In the records below, find the line with "## Ga4Mn (Im-3m), single copper impurity atom" and the line with "saturation: 1.50 eV". Print both exactly, along with every line between them, and no other line.

Supplied records:
%%
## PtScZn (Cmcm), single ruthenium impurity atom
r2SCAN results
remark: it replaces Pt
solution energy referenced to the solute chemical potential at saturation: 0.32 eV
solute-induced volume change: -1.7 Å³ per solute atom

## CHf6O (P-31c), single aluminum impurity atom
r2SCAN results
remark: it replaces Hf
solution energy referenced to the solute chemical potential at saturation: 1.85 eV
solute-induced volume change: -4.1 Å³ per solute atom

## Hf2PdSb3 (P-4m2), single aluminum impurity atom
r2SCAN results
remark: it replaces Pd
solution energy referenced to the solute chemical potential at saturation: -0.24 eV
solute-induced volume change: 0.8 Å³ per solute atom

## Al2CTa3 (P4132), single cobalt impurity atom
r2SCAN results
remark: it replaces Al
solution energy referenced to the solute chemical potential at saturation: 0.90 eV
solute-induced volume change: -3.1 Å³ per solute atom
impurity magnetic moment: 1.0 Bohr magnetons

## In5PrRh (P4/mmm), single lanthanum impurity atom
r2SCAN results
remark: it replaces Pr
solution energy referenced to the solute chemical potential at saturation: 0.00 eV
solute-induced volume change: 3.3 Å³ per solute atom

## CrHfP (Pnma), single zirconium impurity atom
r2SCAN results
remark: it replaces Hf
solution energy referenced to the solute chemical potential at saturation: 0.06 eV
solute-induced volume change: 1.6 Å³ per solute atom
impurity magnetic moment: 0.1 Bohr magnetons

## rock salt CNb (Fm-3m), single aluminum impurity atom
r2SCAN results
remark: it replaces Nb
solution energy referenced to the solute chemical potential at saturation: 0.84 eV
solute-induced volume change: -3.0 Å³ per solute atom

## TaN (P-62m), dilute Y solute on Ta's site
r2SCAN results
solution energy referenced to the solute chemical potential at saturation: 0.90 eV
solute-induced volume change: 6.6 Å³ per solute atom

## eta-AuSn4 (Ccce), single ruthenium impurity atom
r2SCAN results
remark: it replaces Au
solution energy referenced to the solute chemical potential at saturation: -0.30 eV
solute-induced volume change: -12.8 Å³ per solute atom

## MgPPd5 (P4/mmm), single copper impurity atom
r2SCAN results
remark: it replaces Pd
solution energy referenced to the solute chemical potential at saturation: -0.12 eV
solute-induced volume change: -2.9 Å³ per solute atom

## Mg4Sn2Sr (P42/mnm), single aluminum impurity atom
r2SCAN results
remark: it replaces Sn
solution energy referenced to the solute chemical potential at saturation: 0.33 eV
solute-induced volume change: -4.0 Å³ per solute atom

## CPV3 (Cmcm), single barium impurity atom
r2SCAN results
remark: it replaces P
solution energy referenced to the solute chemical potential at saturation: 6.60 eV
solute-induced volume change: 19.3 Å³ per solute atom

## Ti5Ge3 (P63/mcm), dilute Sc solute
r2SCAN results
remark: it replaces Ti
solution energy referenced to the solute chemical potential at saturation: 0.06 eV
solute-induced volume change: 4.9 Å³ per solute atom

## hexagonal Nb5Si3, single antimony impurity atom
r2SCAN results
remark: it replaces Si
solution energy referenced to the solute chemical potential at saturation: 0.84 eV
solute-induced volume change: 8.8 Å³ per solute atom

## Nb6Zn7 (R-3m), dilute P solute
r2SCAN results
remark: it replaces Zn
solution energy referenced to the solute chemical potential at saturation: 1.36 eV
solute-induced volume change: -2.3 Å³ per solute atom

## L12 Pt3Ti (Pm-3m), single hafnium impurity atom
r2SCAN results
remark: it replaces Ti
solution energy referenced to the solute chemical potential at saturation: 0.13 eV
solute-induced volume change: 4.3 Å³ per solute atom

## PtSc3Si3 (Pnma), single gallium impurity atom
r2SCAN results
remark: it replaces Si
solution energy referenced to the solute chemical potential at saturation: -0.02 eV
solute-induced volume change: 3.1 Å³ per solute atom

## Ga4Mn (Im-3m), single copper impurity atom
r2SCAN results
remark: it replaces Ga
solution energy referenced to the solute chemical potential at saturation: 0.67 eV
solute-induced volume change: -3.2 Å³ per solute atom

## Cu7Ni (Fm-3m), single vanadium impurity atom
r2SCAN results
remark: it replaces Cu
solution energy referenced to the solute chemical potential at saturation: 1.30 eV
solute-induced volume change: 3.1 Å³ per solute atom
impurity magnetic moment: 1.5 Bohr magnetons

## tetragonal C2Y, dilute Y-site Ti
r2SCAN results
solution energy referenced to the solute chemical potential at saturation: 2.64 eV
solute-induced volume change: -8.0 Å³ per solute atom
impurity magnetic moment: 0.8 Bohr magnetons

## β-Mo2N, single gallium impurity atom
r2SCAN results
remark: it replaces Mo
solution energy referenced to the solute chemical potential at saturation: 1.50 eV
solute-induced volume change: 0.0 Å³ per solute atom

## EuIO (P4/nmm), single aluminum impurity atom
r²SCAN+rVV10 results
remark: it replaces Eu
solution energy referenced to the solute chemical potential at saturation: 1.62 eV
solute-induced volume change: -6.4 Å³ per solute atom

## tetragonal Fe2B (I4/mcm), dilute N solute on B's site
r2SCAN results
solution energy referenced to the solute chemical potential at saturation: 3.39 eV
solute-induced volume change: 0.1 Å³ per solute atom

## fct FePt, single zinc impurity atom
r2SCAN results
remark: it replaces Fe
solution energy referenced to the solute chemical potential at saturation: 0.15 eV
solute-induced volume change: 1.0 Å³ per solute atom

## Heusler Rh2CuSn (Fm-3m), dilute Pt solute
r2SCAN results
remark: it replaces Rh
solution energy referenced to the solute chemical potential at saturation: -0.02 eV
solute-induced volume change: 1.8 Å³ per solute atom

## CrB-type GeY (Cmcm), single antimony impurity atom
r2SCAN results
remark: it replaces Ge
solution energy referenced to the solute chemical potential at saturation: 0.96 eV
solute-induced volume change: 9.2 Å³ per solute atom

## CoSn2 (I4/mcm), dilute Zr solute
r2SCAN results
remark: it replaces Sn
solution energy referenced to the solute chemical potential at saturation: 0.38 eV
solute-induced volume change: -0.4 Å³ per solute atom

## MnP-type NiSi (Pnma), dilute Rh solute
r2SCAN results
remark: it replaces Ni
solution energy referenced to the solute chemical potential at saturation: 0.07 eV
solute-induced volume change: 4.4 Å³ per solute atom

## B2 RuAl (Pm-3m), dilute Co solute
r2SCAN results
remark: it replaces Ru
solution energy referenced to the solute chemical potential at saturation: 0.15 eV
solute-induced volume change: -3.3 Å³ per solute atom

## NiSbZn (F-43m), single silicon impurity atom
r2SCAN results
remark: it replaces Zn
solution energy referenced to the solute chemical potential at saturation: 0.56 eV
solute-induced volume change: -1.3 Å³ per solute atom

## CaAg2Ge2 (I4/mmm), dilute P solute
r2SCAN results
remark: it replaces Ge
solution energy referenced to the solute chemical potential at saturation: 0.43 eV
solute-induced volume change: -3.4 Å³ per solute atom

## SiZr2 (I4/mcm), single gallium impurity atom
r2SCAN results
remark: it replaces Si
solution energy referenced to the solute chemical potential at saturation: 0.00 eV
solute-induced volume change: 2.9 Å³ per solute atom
%%
%%
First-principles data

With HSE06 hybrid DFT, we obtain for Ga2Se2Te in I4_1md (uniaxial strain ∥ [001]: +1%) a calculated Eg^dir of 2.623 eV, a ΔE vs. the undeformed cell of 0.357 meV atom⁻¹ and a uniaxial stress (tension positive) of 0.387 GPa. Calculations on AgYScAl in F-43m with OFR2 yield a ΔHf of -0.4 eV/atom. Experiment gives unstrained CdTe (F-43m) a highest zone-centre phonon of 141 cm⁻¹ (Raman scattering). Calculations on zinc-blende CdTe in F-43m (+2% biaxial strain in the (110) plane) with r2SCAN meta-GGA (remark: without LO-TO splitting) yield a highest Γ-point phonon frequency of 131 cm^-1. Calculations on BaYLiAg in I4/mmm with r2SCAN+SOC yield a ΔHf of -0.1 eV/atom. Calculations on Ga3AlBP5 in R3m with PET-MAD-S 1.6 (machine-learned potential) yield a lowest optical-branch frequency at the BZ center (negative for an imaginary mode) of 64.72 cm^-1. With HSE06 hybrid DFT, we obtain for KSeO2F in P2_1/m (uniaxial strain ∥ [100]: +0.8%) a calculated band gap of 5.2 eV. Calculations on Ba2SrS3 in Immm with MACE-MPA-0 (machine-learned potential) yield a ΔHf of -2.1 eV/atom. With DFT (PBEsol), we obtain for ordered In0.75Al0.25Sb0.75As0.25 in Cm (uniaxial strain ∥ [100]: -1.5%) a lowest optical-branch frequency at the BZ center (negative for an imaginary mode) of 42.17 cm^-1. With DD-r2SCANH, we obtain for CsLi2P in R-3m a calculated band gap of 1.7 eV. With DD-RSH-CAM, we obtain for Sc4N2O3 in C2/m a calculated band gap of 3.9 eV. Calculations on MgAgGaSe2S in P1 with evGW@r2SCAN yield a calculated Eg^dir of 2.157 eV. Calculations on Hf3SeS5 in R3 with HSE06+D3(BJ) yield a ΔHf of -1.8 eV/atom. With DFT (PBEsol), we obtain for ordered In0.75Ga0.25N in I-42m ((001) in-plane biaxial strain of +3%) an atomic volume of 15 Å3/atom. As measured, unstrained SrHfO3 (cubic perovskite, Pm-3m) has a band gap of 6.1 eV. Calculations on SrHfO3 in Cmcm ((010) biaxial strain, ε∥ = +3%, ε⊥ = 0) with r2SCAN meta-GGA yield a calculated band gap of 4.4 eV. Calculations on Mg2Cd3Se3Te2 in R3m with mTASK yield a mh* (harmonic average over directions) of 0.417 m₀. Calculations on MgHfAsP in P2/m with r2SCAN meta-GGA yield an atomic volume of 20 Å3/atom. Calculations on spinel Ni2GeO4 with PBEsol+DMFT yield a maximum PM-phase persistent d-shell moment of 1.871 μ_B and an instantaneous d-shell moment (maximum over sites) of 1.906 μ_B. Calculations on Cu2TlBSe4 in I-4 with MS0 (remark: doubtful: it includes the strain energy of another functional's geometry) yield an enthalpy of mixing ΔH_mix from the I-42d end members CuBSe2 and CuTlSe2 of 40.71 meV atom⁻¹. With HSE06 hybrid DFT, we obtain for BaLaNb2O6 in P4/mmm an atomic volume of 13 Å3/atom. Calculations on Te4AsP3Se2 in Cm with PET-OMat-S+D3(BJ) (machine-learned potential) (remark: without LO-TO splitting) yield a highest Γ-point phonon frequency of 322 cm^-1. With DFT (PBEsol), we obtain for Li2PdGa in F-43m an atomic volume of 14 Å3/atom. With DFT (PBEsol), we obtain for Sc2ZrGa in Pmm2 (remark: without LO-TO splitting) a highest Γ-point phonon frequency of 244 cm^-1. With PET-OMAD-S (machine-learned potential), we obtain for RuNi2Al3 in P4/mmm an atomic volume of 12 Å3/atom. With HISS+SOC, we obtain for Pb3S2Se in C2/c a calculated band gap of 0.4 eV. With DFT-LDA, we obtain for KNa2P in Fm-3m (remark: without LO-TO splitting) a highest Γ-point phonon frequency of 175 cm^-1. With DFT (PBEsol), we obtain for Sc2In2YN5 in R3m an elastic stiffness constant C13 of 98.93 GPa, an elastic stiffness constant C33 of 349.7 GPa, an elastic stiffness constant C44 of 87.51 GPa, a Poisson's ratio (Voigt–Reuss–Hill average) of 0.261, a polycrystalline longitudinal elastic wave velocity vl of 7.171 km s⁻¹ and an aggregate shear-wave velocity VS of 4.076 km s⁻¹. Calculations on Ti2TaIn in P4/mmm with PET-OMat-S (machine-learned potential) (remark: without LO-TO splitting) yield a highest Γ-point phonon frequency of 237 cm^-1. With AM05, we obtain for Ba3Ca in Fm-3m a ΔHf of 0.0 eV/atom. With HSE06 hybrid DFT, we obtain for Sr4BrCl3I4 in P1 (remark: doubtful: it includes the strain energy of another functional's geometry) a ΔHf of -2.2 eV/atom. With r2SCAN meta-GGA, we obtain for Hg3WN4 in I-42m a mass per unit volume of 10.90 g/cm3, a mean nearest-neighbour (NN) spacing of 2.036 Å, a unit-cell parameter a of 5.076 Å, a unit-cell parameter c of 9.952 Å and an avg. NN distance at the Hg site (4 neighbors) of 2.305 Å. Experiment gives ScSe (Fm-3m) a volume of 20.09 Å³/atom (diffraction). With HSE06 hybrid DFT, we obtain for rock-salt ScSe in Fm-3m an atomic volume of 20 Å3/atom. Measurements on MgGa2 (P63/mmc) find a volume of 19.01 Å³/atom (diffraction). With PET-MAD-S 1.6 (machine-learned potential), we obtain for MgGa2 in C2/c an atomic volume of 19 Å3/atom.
%%
%%
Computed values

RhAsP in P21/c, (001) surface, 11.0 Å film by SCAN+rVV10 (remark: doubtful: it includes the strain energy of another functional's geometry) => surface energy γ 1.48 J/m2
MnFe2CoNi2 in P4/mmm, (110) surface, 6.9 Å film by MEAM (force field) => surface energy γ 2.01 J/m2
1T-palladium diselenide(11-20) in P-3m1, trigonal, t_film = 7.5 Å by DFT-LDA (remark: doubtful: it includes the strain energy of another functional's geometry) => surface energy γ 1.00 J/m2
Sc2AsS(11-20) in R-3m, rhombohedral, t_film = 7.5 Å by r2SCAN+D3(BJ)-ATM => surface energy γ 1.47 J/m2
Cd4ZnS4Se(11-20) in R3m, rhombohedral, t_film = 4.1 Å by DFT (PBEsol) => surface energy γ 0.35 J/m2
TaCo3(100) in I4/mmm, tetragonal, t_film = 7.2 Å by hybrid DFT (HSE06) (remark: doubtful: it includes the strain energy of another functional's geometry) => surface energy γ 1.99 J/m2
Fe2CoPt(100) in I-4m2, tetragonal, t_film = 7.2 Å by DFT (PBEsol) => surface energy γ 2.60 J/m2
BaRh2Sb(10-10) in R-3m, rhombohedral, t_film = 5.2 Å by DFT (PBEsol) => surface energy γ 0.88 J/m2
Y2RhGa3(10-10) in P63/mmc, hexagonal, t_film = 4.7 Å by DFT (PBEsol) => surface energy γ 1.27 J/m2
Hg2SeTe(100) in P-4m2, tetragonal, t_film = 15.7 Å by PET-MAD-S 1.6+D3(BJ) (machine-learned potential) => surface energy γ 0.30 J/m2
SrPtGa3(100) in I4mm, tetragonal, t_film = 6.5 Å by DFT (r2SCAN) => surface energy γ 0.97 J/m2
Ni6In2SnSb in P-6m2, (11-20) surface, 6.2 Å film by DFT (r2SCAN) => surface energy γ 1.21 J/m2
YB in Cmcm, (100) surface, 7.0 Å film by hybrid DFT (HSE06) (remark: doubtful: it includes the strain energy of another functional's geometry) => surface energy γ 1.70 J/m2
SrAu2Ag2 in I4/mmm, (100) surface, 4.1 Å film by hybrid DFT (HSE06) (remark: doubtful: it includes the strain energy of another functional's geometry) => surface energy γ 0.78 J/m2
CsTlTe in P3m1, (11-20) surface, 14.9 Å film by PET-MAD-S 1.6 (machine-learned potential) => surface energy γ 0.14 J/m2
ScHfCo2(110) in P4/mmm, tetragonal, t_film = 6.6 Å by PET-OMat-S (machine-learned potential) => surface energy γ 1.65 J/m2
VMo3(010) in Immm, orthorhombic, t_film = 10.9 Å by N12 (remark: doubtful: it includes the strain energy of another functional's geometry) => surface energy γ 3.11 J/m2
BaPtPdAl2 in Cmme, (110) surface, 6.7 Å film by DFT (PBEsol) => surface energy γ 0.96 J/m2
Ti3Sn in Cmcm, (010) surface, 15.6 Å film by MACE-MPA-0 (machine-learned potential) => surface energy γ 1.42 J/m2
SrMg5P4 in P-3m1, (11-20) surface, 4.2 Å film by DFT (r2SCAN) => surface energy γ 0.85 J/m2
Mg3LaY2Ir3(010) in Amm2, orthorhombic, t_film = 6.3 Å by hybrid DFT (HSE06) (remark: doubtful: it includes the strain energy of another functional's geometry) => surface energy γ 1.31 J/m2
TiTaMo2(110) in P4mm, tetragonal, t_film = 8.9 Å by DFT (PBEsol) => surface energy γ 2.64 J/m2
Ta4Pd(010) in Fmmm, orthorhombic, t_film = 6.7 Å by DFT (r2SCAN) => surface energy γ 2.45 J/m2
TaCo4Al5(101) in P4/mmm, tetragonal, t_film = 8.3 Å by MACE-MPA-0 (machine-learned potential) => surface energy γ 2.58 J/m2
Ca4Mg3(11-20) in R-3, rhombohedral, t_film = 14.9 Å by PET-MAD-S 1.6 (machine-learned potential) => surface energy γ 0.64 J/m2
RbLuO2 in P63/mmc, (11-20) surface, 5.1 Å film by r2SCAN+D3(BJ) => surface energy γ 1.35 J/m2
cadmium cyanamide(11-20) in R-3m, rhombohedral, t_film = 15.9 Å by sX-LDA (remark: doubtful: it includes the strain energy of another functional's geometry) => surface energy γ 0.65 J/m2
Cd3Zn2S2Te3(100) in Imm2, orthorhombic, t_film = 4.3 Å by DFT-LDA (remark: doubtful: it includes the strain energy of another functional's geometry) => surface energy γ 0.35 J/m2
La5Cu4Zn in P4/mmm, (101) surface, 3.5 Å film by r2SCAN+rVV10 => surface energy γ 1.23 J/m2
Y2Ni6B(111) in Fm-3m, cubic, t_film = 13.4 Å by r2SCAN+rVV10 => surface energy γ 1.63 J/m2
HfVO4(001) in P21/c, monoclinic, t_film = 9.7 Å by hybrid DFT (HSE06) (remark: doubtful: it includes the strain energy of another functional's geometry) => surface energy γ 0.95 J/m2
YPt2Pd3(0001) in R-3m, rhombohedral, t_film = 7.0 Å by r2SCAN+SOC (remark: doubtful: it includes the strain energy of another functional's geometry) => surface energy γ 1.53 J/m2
%%
Answer section:
## Ga4Mn (Im-3m), single copper impurity atom
r2SCAN results
remark: it replaces Ga
solution energy referenced to the solute chemical potential at saturation: 0.67 eV
solute-induced volume change: -3.2 Å³ per solute atom

## Cu7Ni (Fm-3m), single vanadium impurity atom
r2SCAN results
remark: it replaces Cu
solution energy referenced to the solute chemical potential at saturation: 1.30 eV
solute-induced volume change: 3.1 Å³ per solute atom
impurity magnetic moment: 1.5 Bohr magnetons

## tetragonal C2Y, dilute Y-site Ti
r2SCAN results
solution energy referenced to the solute chemical potential at saturation: 2.64 eV
solute-induced volume change: -8.0 Å³ per solute atom
impurity magnetic moment: 0.8 Bohr magnetons

## β-Mo2N, single gallium impurity atom
r2SCAN results
remark: it replaces Mo
solution energy referenced to the solute chemical potential at saturation: 1.50 eV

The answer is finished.